January 12, 2016

HAT TIPS

Hello,

We run cattle on the reservation. And the area we pasture in is pretty rough and not much for fences. It’s kind of an open range sort of deal. So the gather begins in October and kind of runs until you go back to grass the next year.
This year I am short three pair. Unless my count is wrong. Which dang sure could be. But we had a guy fly a couple weeks ago and they thought they spotted some. I was tickled to death. I hated to leave a few thousand dollars worth of cattle out in the wind and snow all winter.
We drove up to a ridge as close as we could get to the cattle. I had a four-wheeler and a shod horse in the trailer. When that little package of cows saw us coming they headed for the timber on a high lope. I swore and chased cows for an hour and a half in the brush before I got them out in the open where I could get close enough to read the brands. None were mine. Damn. I hate that.
It kind of reminded me of years ago when we were producing rodeos. We had a couple of bucking bulls that were just impossible to keep in a corral. They were both really good bulls. Bar 33 and Tornado. They would crawl under a corral. They would jump over a corral. They would go through a corral. I swear, Tornado could crawl through a fence that would hold a pig. And Bar 33 could jump over a fence that would hold a buffalo.
But, I always knew when they left the ranch, where we could find them on Friday morning when we were loading up for the next rodeo. Tornado would be out on the flat with the dry cows, and Bar 33 would be seven miles north with Henderson’s milk cows. He had this thing about those spotted cows that he just couldn’t get over. He would go through 500 plain old range cows for a chance to spend a few days with those spotted cows. Amazing.
Both these bulls had been roped enough where they were pretty well halter-broke.
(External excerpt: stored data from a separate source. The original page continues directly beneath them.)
Neural-network predictions for known or invented materials

Formula	Space group	Theory	Result
nickel bromide	Pnma, no. 62	ML-r2SCAN+rVV10	vibrational Helmholtz energy A_vib at 1000 K -442 meV/atom
H21C26SN5O5	P4_122, no. 91	ML-r²SCAN	estimated slope of E_g versus the natural logarithm of volume 0.55 eV
Fe3MnTi4	P4/mmm, no. 123	ML-r²SCAN	minimum unscreened plasma frequency 3.29 eV
TaLaSrO5	C2/c, no. 15	ML-r²SCAN	estimated slope of E_g versus the natural logarithm of volume -0.69 eV
SiSb4Te4	P-3m1, no. 164	ML-r2SCAN+rVV10	α_s (opaque sample) 30.7 %
Ru2SmGe2	I4/mmm, no. 139	ML-r²SCAN	spectral extent of optical hyperbolicity 0.000 eV
W3NpK2O12	P-1, no. 2	ML-r²SCAN	E(VB) − E(VB−1) in the spin channel of the valence-band maximum 0.023 eV
OsRhRuNb	P4, no. 75	ML-r²SCAN	average interband contribution to Im(ε) in the 800–2500 nm range 46.1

Estimates from a network trained on simulations for materials that may not exist:

We ran ML-r2SCAN on ClO4Rb in Pnma, No. 62 and found that its total infrared intensity is 1772 km/mol. When BaAl2Ga2AgAu in Cmmm is calculated with ML-r2SCAN, the width of hyperbolic range is 0.00 eV.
| Formula | Functional | Density [g/cm³] |
|---|---|---|
| amorphous Ge25Ga11S57Te7 | an ML model of a learned potential | 3.22 |
| Ga0.07Ge0.25Te0.68 glass | an ML model of a learned potential | 5.30 |
| SiSnSrOxNy glass (Si:Sn:Sr = 75:21:4, O:N = 83:17) | an ML model of a learned potential | 3.03 |
| amorphous As19Ga81 | an ML model of a learned potential | 4.78 |
| Ge0.18As0.53Te0.12Se0.17 glass | an ML model of a learned potential | 4.73 |
| As0.27Sb0.11Te0.23Se0.35S0.04 glass | an ML model of a learned potential | 4.84 |
| amorphous As10Ge8Te38Se44 | an ML model of a learned potential | 4.80 |
| amorphous Si55Ta39La6 oxide | an ML model of a learned potential | 4.35 |
| Ge0.12Te0.88 glass | an ML model of a learned potential | 5.57 |
| Ge0.11Sb0.1Se0.79 glass | an ML model of a learned potential | 4.36 |
| Si0.39Sb0.08Te0.53 glass | an ML model of a learned potential | 4.35 |
| Si0.22Se0.78 glass | an ML model of a learned potential | 3.39 |
| Si0.46Al0.46Ta0.08O1.81 glass | an ML model of a learned potential | 2.91 |
| Ga0.18As0.06Sb0.17Te0.59 glass | an ML model of a learned potential | 5.59 |
| SiScSrTiOxNy glass (Si:Sc:Sr:Ti = 51:28:14:7, O:N = 61:39) | an ML model of a learned potential | 3.37 |
| Sr0.36Y0.32Ta0.2Si0.12O1.58 glass | an ML model of a learned potential | 5.23 |
| amorphous As48Se52 | an ML model of a learned potential | 4.26 |
| YSiTiOxNy glass (Y:Si:Ti = 39:37:24, O:N = 80:20) | an ML model of a learned potential | 4.09 |
| amorphous As11Si6Ge83 | an ML model of a learned potential | 4.80 |
| amorphous Ga12Si4S67Se17 | an ML model of a learned potential | 2.63 |
| Ge0.32Si0.09S0.59 glass | an ML model of a learned potential | 2.82 |
| amorphous Ge52Te48 | an ML model of a learned potential | 5.38 |
| SiTaLaOxNy glass (Si:Ta:La = 62:25:13, O:N = 78:22) | an ML model of a learned potential | 4.44 |
| Si0.71Ti0.29O2 glass | an ML model of a learned potential | 2.52 |
| Ge0.09As0.09Sb0.18Se0.64 glass | an ML model of a learned potential | 4.60 |
| Si0.52La0.24Y0.24O1.76 glass | an ML model of a learned potential | 4.12 |
| Al0.49Sc0.29Sr0.13Si0.09O1.48 glass | an ML model of a learned potential | 3.35 |
| SiAlTiOxNy glass (Si:Al:Ti = 63:28:9, O:N = 93:7) | an ML model of a learned potential | 2.45 |
| amorphous Si33Sb19Te13Se35 (at.%) | an ML model of a learned potential | 4.06 |
| SiTaOxNy glass (Si:Ta = 78:22, O:N = 63:37) | an ML model of a learned potential | 3.89 |
| Sb0.17Te0.4Se0.43 glass | an ML model of a learned potential | 5.36 |
| Al0.74Si0.15Mg0.11O1.52 glass | an ML model of a learned potential | 2.81 |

Output of a DFT surrogate for materials that may not exist (not calculations).

With ML-r2SCAN, we obtain for Ir2MnPtO8 (Cmmm) a predicted band gap with SOC of 0.00 eV.
With ML-r2SCAN, we obtain for Ba2In5GeAu2 (P2_1) a predicted band gap with SOC of 0.00 eV.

La$_{2}$AlCuPd$_{2}$ (space group P$\bar{6}$2m); ML-PBEsol + spin-orbit coupling; phonon-limited resistivity at 300 K: 58 μΩ cm
La$_{3}$NiO (space group Pnma); ML-r²SCAN; phonon-limited resistivity at 300 K: 147 μΩ cm
Ω-U$_{2}$Mo; ML-r²SCAN; phonon-limited resistivity at 300 K: 55 μΩ cm
Zr$_{4}$Se (space group P2/c); ML-r²SCAN; phonon-limited resistivity at 300 K: 126 μΩ cm
Ba5SrSi3C6F2 (space group P2/m); ML-r²SCAN; phonon-limited resistivity at 300 K: 54 μΩ cm
hexagonal Y$_{2}$Ni$_{17}$; ML-PBEsol + spin-orbit coupling; phonon-limited resistivity at 300 K: 16.4 μΩ cm
CFe2SiTb (space group #65); ML-r²SCAN; phonon-limited resistivity at 300 K: 45.1 μΩ cm
Ta$_{2}$W$_{2}$B (space group Cmcm); ML-PBEsol + spin-orbit coupling; phonon-limited resistivity at 300 K: 14.8 μΩ cm
In$_{3}$S$_{4}$ (space group Cmmm); ML-GGA-PBEsol; phonon-limited resistivity at 300 K: 43.2 μΩ cm
Sc$_{2}$Ru$_{12}$Si$_{7}$ (space group C2); ML-r²SCAN; phonon-limited resistivity at 300 K: 147 μΩ cm
Ta$_{16}$Ag$_{8}$Se$_{3}$S$_{6}$ (space group C2/m); ML-r²SCAN; phonon-limited resistivity at 300 K: 107 μΩ cm
Nb$_{2}$Si (space group I4/mcm); ML-GGA-PBEsol; phonon-limited resistivity at 300 K: 40.8 μΩ cm
ordered ZrTa$_{0.75}$Nb$_{0.25}$Co$_{4}$ (space group P$\bar{3}$1m); ML-r²SCAN; phonon-limited resistivity at 300 K: 87 μΩ cm
Pr$_{2}$Rh$_{9}$Si$_{6}$ (space group P6/mmm); ML-r²SCAN; phonon-limited resistivity at 300 K: 19.6 μΩ cm
MgTi$_{4}$N$_{5}$ (space group Immm); ML-r²SCAN; phonon-limited resistivity at 300 K: 34.2 μΩ cm
Nb6Mo5Mn (space group Immm); ML-GGA-PBEsol; phonon-limited resistivity at 300 K: 16.8 μΩ cm
Bi$_{2}$In$_{3}$O$_{8}$ (space group C2/m); ML-r²SCAN; phonon-limited resistivity at 300 K: 81 μΩ cm
DyZn$_{2}$ (space group Imma); ML-r²SCAN; phonon-limited resistivity at 300 K: 34.7 μΩ cm
GeBi (space group I4mm); ML-r²SCAN; phonon-limited resistivity at 300 K: 15.4 μΩ cm
YSc$_{11}$Mn$_{3}$B$_{2}$Rh$_{5}$ (space group Cm); ML-PBEsol + spin-orbit coupling; phonon-limited resistivity at 300 K: 166 μΩ cm
La$_{6}$Sn$_{3}$O$_{2}$ (space group I4/mmm); ML-PBEsol + spin-orbit coupling; phonon-limited resistivity at 300 K: 79 μΩ cm
NbPdZn$_{2}$ (space group Fm$\bar{3}$m); ML-PBEsol + spin-orbit coupling; phonon-limited resistivity at 300 K: 29.6 μΩ cm
Zr3Al4Hg9 (space group P-6m2); ML-PBEsol + spin-orbit coupling; phonon-limited resistivity at 300 K: 50 μΩ cm
Li$_{10}$Mn$_{2}$W$_{2}$N$_{7}$ (space group P$\bar{3}$m1); ML-PBEsol + spin-orbit coupling; phonon-limited resistivity at 300 K: 47 μΩ cm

They looked a lot worse than they were. You could rope Bar 33 a half mile from a horse trailer and he would lead along pretty good. You just leave the end gate open, drag him up close, and he would jump in.
Tornado was a little tougher. But he would lie down as soon as you roped him. You just shot him with a little birdshot to get him out of the brush, rope him, have somebody (Shirley) bring the trailer, and drag him in. At least that was always the plan.
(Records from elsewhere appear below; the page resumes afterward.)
triclinic Er₂W₂BrClO₈ in P1̄ by ML-r2SCAN (remark: without LO-TO splitting) → highest-frequency Γ mode without LO–TO splitting 1001 cm-1
orthorhombic CaMg₂Te₃ in Pnnm by ML-HSE06 → high-frequency dielectric constant 6.33
amorphous As31Ge25Si9Te29S6 by an ML model of a learned potential → mass density 4.71 g/cm3
orthorhombic SrZnGa₃Ge₃ in Imm2 by ML-r2SCAN → shear modulus μ 22.1 GPa
cubic Ta₃GaN in Pm3̄m, Vac(Ta)×, Ta-rich regime by ML-r2SCAN → E_f 0.00 eV
hexagonal Ba₆V₃MoO₁₄ in P6̄m2, (101̄2) facet by ML-r2SCAN → E_ads(H) from r2SCAN -0.83 eV
hexagonal Y₃WO₆(BO₃) in P6₃, (101̄0) facet, from the bulk band edges by ML-HSE06 → E_vac − E_VBM 8.64 eV
tetragonal CdZnTe₂ in P4̄m2, Tb(Cd), at the defect's most favorable μ limit by ML-r²SCAN+rVV10 with HSE06 band edges (remark: further charges may be stable) → midgap formation energy 1.23 eV
Li20Sc2Nb5Al3O30 in P-1 by ML-r2SCAN → predicted band gap 3.89 eV
K3TlP2 in P-1 by ML-r2SCAN → electron band mass 0.28 m₀
tetragonal ZnGa₂Te₄ in I4̄, Te(Zn) by ML-DD-RSH-CAM (remark: further charges may be stable) → (+1/0) charge transition level above the VBM 0.55 eV
a-HfO₂ with a VZr metal gate by ML-r2SCAN (remark: a learned potential made the glass) → work per unit area to separate the interface without relaxation 3.77 J m-2
NiAl(110) on N-ended MoN(11−20) (δ-MoN structure) by ML-r²SCAN+rVV10 (remark: this method failed a lab check) → ideal work of separation (W_sep) 1.78 J m-2
Al₀.₅₂P₀.₄₈Ox glass by ML-r²SCAN+rVV10 (remark: a learned potential made the glass) → ΔEf -2.81 eV/atom
amorphous Si80Mg20 oxynitride with 38% N by ML-r2SCAN (remark: a learned potential made the glass) → predicted band gap including tail states 3.46 eV
ruthenium(0001) on Si-terminated ruthenium monosilicide (111) (caesium chloride type) by ML-r²SCAN+rVV10 (remark: this method failed a lab check) → ideal work of separation (W_sep) 4.12 J m-2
1. orthorhombic NdV₂Ge [#40]: ML-DFT-r2SCAN Poisson's ratio ν 0.268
Cd(0001) on ZrO2(100) (polar orthorhombic hafnia structure) / ML-r2SCAN+rVV10 with HSE06 band edges / Schottky barrier height for electrons 0.99 eV
CdMgS (Cd content 18.75%)–ZnS0.6875Se0.0625Te0.25 heterointerface, pseudomorphic on InP(001) / ML-HSE06 with spin–orbit coupling (remark: this method failed a lab check) / valence band step from ZnS0.6875Se0.0625Te0.25 to Cd0.1875Mg0.8125S -1.55 eV
TiFe3 (Pm-3m), Fe and Ti on each other's sites, charge: 0 / ML-r2SCAN / ΔE for site exchange of a nearby atom pair 0.47 eV
YC2 on SiGe(110) / ML-r2SCAN / interfacial energy per unit area (γ_int) 0.11 J/m²
glassy SrAlTe (atomic ratio Sr:Al:Te = 25:20:55) / ML-r2SCAN (remark: a learned potential made the glass) / mass density 4.64 g/cm^3
CdIn deposited on a-ZrO2 / ML-r2SCAN (remark: a learned potential made the glass; this method failed a lab check) / WF_eff 3.91 eV
Rh2TiSi (P4/mmm) / ML-r2SCAN / formation energy -0.89 eV atom⁻¹
As2 Ba1 Mg6 Si2(112) surface (I4/mmm) / ML-r2SCAN / ionization potential (IP) 3.32 eV
Ag2GeO3 (P212121), interstitial H / ML-r2SCAN with HSE06 band edges (remark: further charges may be stable) / (1+/0) donor level above the valence band 1.25 eV
O8 Rh3(10-11) surface (R-3) / ML-RPBE / RPBE adsorption energy of OH 1.11 eV
Ag2 Mn1 O6 P2 (C2/c) / ML-r2SCAN+rVV10 / bulk modulus B 92 GPa
Cd1 H4 Mg1 Os1 (C2/m), temperature: 300 K / ML-r2SCAN / lattice thermal conductivity without isotope scattering 3.22 W/(m·K)
Cu5 Ge2 La3 S11 (P-3) / ML-r2SCAN and r2SCAN+rVV10 / static dielectric constant ε_0 14.6
NaCl·H2O(111) surface (Pmma) / ML-r2SCAN / surface formation energy 0.24 J/m²
bilayer CuC6N6H4O2 / ML-r2SCAN+rVV10 (remark: this method failed a lab check) / interlayer separation energy 0.263 J/m²
glassy B24.5Si8.7Ba6.3O60.5 / ML-r2SCAN+rVV10 (remark: a learned potential made the glass) / mass density 2.88 g/cm^3
Ca8GaSi15 (P1) / ML-r2SCAN / formation energy -0.37 eV atom⁻¹
Ga1 Se2 (Pnnm), temperature: 300 / ML-r2SCAN / isotope-pure κ_ph at room temperature, averaged over directions (BTE, r2SCAN) 2.24 W/(m·K)
ordered Mg0.5Zn0.5SnAsP (C2), temperature: 300 / ML-r2SCAN / isotope-pure κ_ph at room temperature, averaged over directions (BTE, r2SCAN) 15.8 W/(m·K)
ordered AgIn0.5Ga0.5Se2(101) surface (I-4) / ML-r2SCAN+rVV10 / surface formation energy 0.48 J/m²
Zr2N2S(0001) (P6_3/mmc) grown on BaTe(100) (Fm-3m) / ML-r2SCAN+rVV10 with HSE06 band edges / valence band step from BaTe to Zr2N2S -0.47 eV
glassy Sn24.4B7.9Sr3.6O64.2 / ML-r2SCAN (remark: a learned potential made the glass) / low-frequency dielectric constant 12.6
ordered K0.5Na0.5SiPtRh (Cmmm) / ML-r2SCAN / bulk resistivity at room temperature 16.0 μΩ·cm
Rh1 Si3 Tb2 (P6_3/mmc) / ML-r2SCAN (remark: 4f levels left out) / estimated band gap E_g 0.00 eV
hafnium oxysulfide (P2_13) / ML-r2SCAN / m_h* 1.15 m_e
Cs1 H6 In1 Ru1 (P312), In vacancy defect, under the most favorable growth conditions for the defect / ML-r2SCAN with HSE06 band edges (remark: further charges may be stable) / midgap formation energy 3.14 eV
Fm-3m SrF2(111) on F-43m ZnTe(111)B, fit 2 / ML-r2SCAN+rVV10 with HSE06 band edges / valence band step from ZnTe to SrF2 -4.86 eV
C3 Fe2 P1 Ti6 Zr4 (P4mm) / ML-r2SCAN / shear modulus G 89 GPa
Sr4P2O (I4mm) / ML-r2SCAN and r2SCAN+rVV10 / optical dielectric constant 6.28
R-3m Ba3V2O8(01-12) on P63/mmc WSe2(0001) / ML-r2SCAN+rVV10 with HSE06 band edges / valence band step from WSe2 to Ba3V2O8 -2.01 eV
F10 Ge1 Hf1 In2 (P2_1/c) / ML-r2SCAN / conduction-band effective mass 1.14 m_e
V3Pd deposited on Cd2SeTe(001) / ML-r2SCAN with HSE06 band edges (remark: this method failed a lab check) / Schottky barrier height for electrons 0.05 eV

crystal; symmetry; theory; predicted VBM–CBM gap [eV]
Rb3SnPS2; P2_1/c, monoclinic; ML-HSE06; 2.5
Ga3AlN4; Pnn2, orthorhombic; ML-DD-RSH-CAM with spin-orbit coupling; 4.4
K2ThF6; Cmmm, orthorhombic; ML-HSE06; 8.9
RbMgGaO3; P2_1, monoclinic; ML-HSE06; 4.9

The year of the Great Escape, they got out in Mandan during the night. Then they went across a footbridge over the Heart River, down a side street, and into a trailer park. There they went into a nice yard with a nice garden and camped for the night. Right in the knee-high sweet corn.
In the morning, sirens were wailing and phones were ringing. There were three wild Brahma bulls threatening the people of Mandan. I quickly got the police calmed down, which is quite a feat in itself. They were bound and determined they should kill or at least tranquilize these beasts. Now, we needed them to buck in a rodeo at two o’clock. We did not need dead or hung-over bulls.
I talked the cops into just stopping the traffic in a few spots, while I took my dog and sicced ’em back to the rodeo grounds. I honestly believe that Bar 33 learned his manners from those milk cows he had been visiting. They walked right out of that yard, down the street like they were in the Fourth of July parade, right around the end of a police car, and across that footbridge back to the rodeo grounds!